Accurate accounting of losses, costs, and expenditures is a vital part of the recovery process. Disaster-affected communities need to ensure steps are taken to capture and account for recovery costs and expenditures because:
- It helps to determine financial eligibility for recovery programs. In many cases, it is a requirement of the application process.
- Fiscal and damage impact reports and analyses are also the basis of many recovery grant awards.
- Jurisdictions must ensure that the types of disaster costs incurred, such as housing, infrastructure, or transportation, are eligible expenses for the disaster recovery program utilized.
In addition to the need for fiscal responsibility, accurate accounting for losses is a reimbursement requirement for both insurance policies and disaster assistance programs and can help to offset the local cost share of Federal disaster programs (as applicable in larger disaster events). Initiating the documenting and organization of cost accounting from the earliest point in the incident helps communities to avoid funding denials, appeals, or delays. Develop standardized processes, a centralized database, and coordinated accounting tools. See Additional Guidance section for tips on this important step.
When?
Initial cost recovery starts concurrently with response operations and continues through recovery. (Days 1 - Ongoing)
How does my community do this?
- Determine local, State, and Federal cost tracking and document retention requirements.
- Establish a multidisciplinary team of planning, grants management, and financial management subject matter experts to develop and execute a recovery financial management plan. This team can assist with budget forecasting, cash flow management, debt monitoring, payroll, risk avoidance, disaster assessment, and expense reimbursement pertaining to both response and recovery funding streams. Members of this team might include an emergency management director, recovery managers, finance managers, grants managers, and legal counsel.
- Establish cost tracking and document retention policies and systems. Train staff in cost tracking and document retention policies.
- Activate and use disaster accounting general ledger lines. Ledger line items allow jurisdictions to track costs precisely, report them to agencies for reimbursement, and conduct detailed reporting and analysis. The jurisdiction must justify each expenditure and directly relate it to the incident response, as well as differentiating response costs from concurrent general operational costs.

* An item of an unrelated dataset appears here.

# ML estimates for real and hypothetical materials (not first-principles results)

an ML model of a dielectric-dependent hybrid + spin-orbit coupling predicts that LaAl0.25In0.75O3/Sr0.5Pb0.5TiO3 on K0.5Ag0.5NbO3(001) (remark: this method failed a lab check) has a valence band offset (first layer relative to the second layer) of -0.8 eV. an ML model of a dielectric-dependent hybrid + spin-orbit coupling predicts that the junction between strontium zirconate and BaZr<sub>0.5</sub>Ge<sub>0.5</sub>O<sub>3</sub>, strained to PrScO<sub>3</sub> (001) (remark: this method failed a lab check) has a valence band offset (first layer relative to the second layer) of -0.2 eV. an ML model of a dielectric-dependent hybrid + spin-orbit coupling predicts that the junction between barium titanate and lead metastannate, strained to BaZr<sub>0.5</sub>Ti<sub>0.5</sub>O<sub>3</sub> (001) (remark: this method failed a lab check) has a valence band offset (first layer relative to the second layer) of -0.1 eV. an ML model of a dielectric-dependent hybrid + spin-orbit coupling predicts that β-Al1.25Ga0.75O3/β-Al0.75Ga1.25O3 on β-In0.25Ga1.75O3(010) (remark: this method failed a lab check) has a valence band offset (first layer relative to the second layer) of -0.1 eV. an ML model of a dielectric-dependent hybrid + spin-orbit coupling gives PbTiO3/KTa0.75Nb0.25O3 on PrScO3(001) (remark: this method failed a lab check) a valence band offset (first layer relative to the second layer) of 1.0 eV. an ML model of a dielectric-dependent hybrid + spin-orbit coupling gives β-Al0.75In0.5Ga0.75O3/β-Ga2O3 on β-Al0.25Ga1.75O3(−201) (remark: this method failed a lab check) a valence band offset (first layer relative to the second layer) of 0.3 eV. an ML model of a dielectric-dependent hybrid + spin-orbit coupling predicts that the junction between strontium zirconate and La<sub>0.5</sub>Y<sub>0.5</sub>LuO<sub>3</sub>, strained to BaSn<sub>0.5</sub>Ti<sub>0.5</sub>O<sub>3</sub> (001) (remark: this method failed a lab check) has a valence band offset (first layer relative to the second layer) of -1.0 eV. an ML model of a dielectric-dependent hybrid + spin-orbit coupling predicts that the junction between KTa<sub>0.75</sub>Nb<sub>0.25</sub>O<sub>3</sub> and K<sub>0.5</sub>Na<sub>0.5</sub>SbO<sub>3</sub>, strained to K<sub>0.5</sub>Ag<sub>0.5</sub>Ta<sub>0.25</sub>Nb<sub>0.75</sub>O<sub>3</sub> (001) (remark: this method failed a lab check) has a valence band offset (first layer relative to the second layer) of 0.3 eV. an ML model of a dielectric-dependent hybrid + spin-orbit coupling gives the junction between β-Al<sub>1.25</sub>In<sub>0.25</sub>Ga<sub>0.5</sub>O<sub>3</sub> and β-(Al<sub>0.125</sub>Ga<sub>0.875</sub>)<sub>2</sub>O<sub>3</sub>, strained to β-Al<sub>0.75</sub>In<sub>0.5</sub>Ga<sub>0.75</sub>O<sub>3</sub> (−201) (remark: this method failed a lab check) a valence band offset (first layer relative to the second layer) of -0.1 eV. an ML model of a dielectric-dependent hybrid + spin-orbit coupling gives the junction between β-InLuO<sub>3</sub> and β-Ga<sub>2</sub>O<sub>3</sub>, strained to β-In<sub>0.5</sub>Ga<sub>1.5</sub>O<sub>3</sub> (001) (remark: this method failed a lab check) a valence band offset (first layer relative to the second layer) of 0.5 eV. an ML model of a dielectric-dependent hybrid + spin-orbit coupling predicts that β-In0.25Ga1.75O3/β-AlIn0.25Ga0.75O3 on β-Al0.25In0.25Ga1.5O3(−201) (remark: this method failed a lab check) has a valence band offset (first layer relative to the second layer) of 0.2 eV. an ML model of a dielectric-dependent hybrid + spin-orbit coupling gives the junction between β-Al<sub>1.25</sub>In<sub>0.5</sub>Ga<sub>0.25</sub>O<sub>3</sub> and β-Al<sub>0.5</sub>In<sub>0.5</sub>GaO<sub>3</sub>, strained to β-Ga<sub>2</sub>O<sub>3</sub> (−201) (remark: this method failed a lab check) a valence band offset (first layer relative to the second layer) of -0.3 eV. an ML model of a dielectric-dependent hybrid + spin-orbit coupling gives β-Al0.5In0.25Ga1.25O3/β-Al0.75Ga1.25O3 on β-In0.25Ga1.75O3(001) (remark: this method failed a lab check) a valence band offset (first layer relative to the second layer) of 0.1 eV. an ML model of a dielectric-dependent hybrid + spin-orbit coupling predicts that β-Bi2O3/β-Al0.5Ga1.5O3 on β-Al1.5In0.25Ga0.25O3(001) (remark: this method failed a lab check) has a valence band offset (first layer relative to the second layer) of 1.2 eV. an ML model of a dielectric-dependent hybrid + spin-orbit coupling gives the junction between La<sub>0.5</sub>Bi<sub>0.5</sub>Al<sub>0.5</sub>Sc<sub>0.5</sub>O<sub>3</sub> and K<sub>0.5</sub>Na<sub>0.5</sub>SbO<sub>3</sub>, strained to NdGaO<sub>3</sub> (001) (remark: this method failed a lab check) a valence band offset (first layer relative to the second layer) of 1.6 eV. an ML model of a dielectric-dependent hybrid + spin-orbit coupling gives KNbO3/PbTiO3 on LSAT(001) (remark: this method failed a lab check) a valence band offset (first layer relative to the second layer) of -1.3 eV.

- Log and track time and expenses. Disaster cost reimbursement requires accurate and detailed records of the time and costs associated with response actions.
- Document all equipment and materials used during response activities.
- Document all damages and cost impacts. The documentation will include cost and expense reports, as well as established damage cost estimation processes. To achieve certain thresholds for disaster cost reimbursements, jurisdictions must show proof of cost and impact, which requires compiling and aggregating fiscal information.
- If State and/or Federal recovery financial support is provided, the State of Colorado and/or FEMA will conduct monitoring visits to subgrantees, which will include assisting communities in the preparation of documentation to inform future audits.